_Your instructions_: What you produce should be every line from the data that includes "thick".

------------------------------

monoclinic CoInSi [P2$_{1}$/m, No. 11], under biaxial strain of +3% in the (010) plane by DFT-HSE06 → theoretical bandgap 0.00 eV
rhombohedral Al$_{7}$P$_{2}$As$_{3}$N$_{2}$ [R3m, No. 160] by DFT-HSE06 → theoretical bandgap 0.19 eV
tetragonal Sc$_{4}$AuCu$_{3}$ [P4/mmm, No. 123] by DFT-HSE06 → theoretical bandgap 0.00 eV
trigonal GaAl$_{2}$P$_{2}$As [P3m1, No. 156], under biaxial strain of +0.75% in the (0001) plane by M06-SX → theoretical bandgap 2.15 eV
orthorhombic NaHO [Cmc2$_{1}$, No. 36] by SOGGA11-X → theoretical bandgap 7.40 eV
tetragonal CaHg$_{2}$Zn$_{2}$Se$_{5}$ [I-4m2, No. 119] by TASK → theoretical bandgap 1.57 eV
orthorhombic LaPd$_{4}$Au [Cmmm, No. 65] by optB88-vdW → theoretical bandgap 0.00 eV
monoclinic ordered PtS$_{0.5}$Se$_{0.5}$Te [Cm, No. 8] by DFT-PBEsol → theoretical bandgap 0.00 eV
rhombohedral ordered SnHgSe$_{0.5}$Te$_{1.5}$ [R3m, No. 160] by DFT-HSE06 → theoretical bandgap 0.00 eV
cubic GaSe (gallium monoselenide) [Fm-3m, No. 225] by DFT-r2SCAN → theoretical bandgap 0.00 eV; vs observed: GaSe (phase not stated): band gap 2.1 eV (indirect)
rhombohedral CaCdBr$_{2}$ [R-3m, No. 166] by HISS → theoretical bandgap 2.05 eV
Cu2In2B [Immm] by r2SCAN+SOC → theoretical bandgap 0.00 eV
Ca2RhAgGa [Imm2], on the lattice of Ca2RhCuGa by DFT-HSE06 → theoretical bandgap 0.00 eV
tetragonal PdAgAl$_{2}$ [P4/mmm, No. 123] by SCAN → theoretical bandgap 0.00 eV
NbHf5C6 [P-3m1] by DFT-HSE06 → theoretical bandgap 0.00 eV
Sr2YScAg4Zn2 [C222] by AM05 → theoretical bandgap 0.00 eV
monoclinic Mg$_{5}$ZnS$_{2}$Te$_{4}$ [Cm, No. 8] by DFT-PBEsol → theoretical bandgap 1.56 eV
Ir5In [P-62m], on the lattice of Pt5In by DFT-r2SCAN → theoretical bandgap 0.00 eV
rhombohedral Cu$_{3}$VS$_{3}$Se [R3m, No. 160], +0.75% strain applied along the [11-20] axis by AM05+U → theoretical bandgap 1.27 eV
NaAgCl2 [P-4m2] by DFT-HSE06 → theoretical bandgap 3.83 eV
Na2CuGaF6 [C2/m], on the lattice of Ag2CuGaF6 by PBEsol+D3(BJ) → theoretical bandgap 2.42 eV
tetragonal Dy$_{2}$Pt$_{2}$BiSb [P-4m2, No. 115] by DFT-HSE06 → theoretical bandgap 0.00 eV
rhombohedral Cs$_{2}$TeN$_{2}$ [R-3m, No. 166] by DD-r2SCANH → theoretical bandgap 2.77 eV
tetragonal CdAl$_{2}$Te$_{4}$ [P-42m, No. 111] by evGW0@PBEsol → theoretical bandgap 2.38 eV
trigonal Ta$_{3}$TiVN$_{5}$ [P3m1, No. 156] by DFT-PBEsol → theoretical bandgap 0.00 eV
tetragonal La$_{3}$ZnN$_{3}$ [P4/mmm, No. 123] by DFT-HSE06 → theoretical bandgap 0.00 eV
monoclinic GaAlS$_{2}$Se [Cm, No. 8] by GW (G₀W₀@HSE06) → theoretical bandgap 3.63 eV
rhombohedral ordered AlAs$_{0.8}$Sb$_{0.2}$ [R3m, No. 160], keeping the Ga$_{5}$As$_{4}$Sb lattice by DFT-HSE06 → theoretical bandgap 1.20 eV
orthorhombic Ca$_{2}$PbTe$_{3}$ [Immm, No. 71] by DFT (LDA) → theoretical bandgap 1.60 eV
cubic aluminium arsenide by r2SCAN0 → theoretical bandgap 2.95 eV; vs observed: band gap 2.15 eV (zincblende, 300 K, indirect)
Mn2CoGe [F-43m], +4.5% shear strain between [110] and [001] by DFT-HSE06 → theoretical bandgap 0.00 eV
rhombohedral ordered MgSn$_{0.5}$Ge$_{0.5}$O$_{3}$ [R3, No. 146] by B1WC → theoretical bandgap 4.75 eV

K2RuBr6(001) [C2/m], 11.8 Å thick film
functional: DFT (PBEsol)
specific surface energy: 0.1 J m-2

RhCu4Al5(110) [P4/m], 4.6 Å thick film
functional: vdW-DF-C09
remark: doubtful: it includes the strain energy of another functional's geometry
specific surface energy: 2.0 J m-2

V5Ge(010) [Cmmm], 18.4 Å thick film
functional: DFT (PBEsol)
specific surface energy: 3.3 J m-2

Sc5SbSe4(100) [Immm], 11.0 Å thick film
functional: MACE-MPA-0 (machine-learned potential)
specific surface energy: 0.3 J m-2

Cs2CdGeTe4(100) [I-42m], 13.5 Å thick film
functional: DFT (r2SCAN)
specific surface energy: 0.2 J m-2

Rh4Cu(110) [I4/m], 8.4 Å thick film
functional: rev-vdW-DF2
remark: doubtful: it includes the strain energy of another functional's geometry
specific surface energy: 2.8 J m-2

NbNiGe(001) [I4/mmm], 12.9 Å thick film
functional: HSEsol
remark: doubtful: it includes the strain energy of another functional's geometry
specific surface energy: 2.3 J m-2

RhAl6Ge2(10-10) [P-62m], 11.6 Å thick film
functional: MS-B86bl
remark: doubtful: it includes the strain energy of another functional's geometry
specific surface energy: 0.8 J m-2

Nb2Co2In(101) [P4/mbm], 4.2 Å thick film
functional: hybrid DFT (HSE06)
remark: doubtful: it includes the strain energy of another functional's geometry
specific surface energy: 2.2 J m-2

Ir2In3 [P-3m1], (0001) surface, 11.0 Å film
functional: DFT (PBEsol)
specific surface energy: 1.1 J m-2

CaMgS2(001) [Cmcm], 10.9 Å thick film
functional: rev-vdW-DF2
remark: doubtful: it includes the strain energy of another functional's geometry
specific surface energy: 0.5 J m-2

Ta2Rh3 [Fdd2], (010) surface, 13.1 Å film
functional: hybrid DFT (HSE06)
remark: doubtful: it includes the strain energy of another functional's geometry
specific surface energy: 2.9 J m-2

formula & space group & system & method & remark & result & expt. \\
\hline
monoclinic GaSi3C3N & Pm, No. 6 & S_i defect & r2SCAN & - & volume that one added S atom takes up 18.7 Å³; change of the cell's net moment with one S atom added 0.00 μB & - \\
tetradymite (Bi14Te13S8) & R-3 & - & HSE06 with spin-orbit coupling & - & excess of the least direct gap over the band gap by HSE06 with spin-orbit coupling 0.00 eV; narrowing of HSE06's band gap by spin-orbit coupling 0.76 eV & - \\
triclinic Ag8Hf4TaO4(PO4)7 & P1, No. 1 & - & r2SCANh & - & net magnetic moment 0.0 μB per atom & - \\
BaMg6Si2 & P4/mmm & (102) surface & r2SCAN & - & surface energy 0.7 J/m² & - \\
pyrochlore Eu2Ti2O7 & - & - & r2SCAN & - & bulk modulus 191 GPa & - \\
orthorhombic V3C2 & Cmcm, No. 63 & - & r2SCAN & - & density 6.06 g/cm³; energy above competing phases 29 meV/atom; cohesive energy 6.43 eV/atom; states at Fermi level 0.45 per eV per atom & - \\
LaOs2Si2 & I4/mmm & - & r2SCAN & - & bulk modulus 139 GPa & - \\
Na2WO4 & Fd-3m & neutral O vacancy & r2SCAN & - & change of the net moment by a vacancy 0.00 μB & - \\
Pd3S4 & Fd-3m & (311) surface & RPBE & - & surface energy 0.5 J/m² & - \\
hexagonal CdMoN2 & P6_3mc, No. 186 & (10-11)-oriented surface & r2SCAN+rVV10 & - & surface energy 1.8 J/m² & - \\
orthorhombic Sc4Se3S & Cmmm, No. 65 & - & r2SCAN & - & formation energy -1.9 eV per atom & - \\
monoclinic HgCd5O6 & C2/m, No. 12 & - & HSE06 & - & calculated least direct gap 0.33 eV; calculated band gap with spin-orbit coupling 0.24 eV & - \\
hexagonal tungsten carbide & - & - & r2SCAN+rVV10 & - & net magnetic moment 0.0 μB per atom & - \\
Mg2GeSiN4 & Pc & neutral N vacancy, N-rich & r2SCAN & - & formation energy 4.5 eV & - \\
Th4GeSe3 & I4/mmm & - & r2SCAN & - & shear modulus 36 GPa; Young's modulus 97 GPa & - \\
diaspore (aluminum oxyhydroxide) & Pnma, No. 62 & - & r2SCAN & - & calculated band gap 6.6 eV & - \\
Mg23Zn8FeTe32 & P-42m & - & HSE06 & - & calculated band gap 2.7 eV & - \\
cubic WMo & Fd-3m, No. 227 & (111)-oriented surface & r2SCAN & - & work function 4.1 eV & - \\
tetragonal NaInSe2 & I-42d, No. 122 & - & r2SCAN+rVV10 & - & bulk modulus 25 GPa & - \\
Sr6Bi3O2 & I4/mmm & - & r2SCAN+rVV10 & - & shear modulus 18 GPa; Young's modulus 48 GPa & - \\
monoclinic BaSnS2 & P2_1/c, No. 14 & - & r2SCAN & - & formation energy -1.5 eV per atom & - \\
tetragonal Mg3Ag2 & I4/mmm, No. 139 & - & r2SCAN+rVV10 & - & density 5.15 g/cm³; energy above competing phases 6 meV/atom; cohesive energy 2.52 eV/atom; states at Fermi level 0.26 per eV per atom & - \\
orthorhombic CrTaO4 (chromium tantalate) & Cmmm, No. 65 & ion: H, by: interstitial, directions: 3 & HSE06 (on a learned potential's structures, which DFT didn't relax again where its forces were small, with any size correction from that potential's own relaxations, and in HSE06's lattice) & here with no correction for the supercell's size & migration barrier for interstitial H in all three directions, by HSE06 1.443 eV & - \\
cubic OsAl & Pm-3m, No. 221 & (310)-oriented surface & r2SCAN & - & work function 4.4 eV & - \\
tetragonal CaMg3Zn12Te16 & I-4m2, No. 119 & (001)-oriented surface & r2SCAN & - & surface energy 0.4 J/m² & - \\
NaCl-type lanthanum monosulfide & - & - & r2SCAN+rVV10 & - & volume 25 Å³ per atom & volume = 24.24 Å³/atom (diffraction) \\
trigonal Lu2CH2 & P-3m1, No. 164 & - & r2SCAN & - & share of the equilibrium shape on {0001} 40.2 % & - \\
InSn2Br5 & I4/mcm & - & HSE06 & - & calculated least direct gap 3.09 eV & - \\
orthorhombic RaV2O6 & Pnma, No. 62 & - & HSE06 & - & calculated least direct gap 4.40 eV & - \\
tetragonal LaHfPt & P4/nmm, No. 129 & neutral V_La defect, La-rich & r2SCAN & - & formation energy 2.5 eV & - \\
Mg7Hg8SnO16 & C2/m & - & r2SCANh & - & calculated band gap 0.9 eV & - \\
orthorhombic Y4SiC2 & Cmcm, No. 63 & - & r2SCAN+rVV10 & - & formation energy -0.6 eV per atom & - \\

------------------------------

_Expected answer_:
K2RuBr6(001) [C2/m], 11.8 Å thick film
RhCu4Al5(110) [P4/m], 4.6 Å thick film
V5Ge(010) [Cmmm], 18.4 Å thick film
Sc5SbSe4(100) [Immm], 11.0 Å thick film
Cs2CdGeTe4(100) [I-42m], 13.5 Å thick film
Rh4Cu(110) [I4/m], 8.4 Å thick film
NbNiGe(001) [I4/mmm], 12.9 Å thick film
RhAl6Ge2(10-10) [P-62m], 11.6 Å thick film
Nb2Co2In(101) [P4/mbm], 4.2 Å thick film
CaMgS2(001) [Cmcm], 10.9 Å thick film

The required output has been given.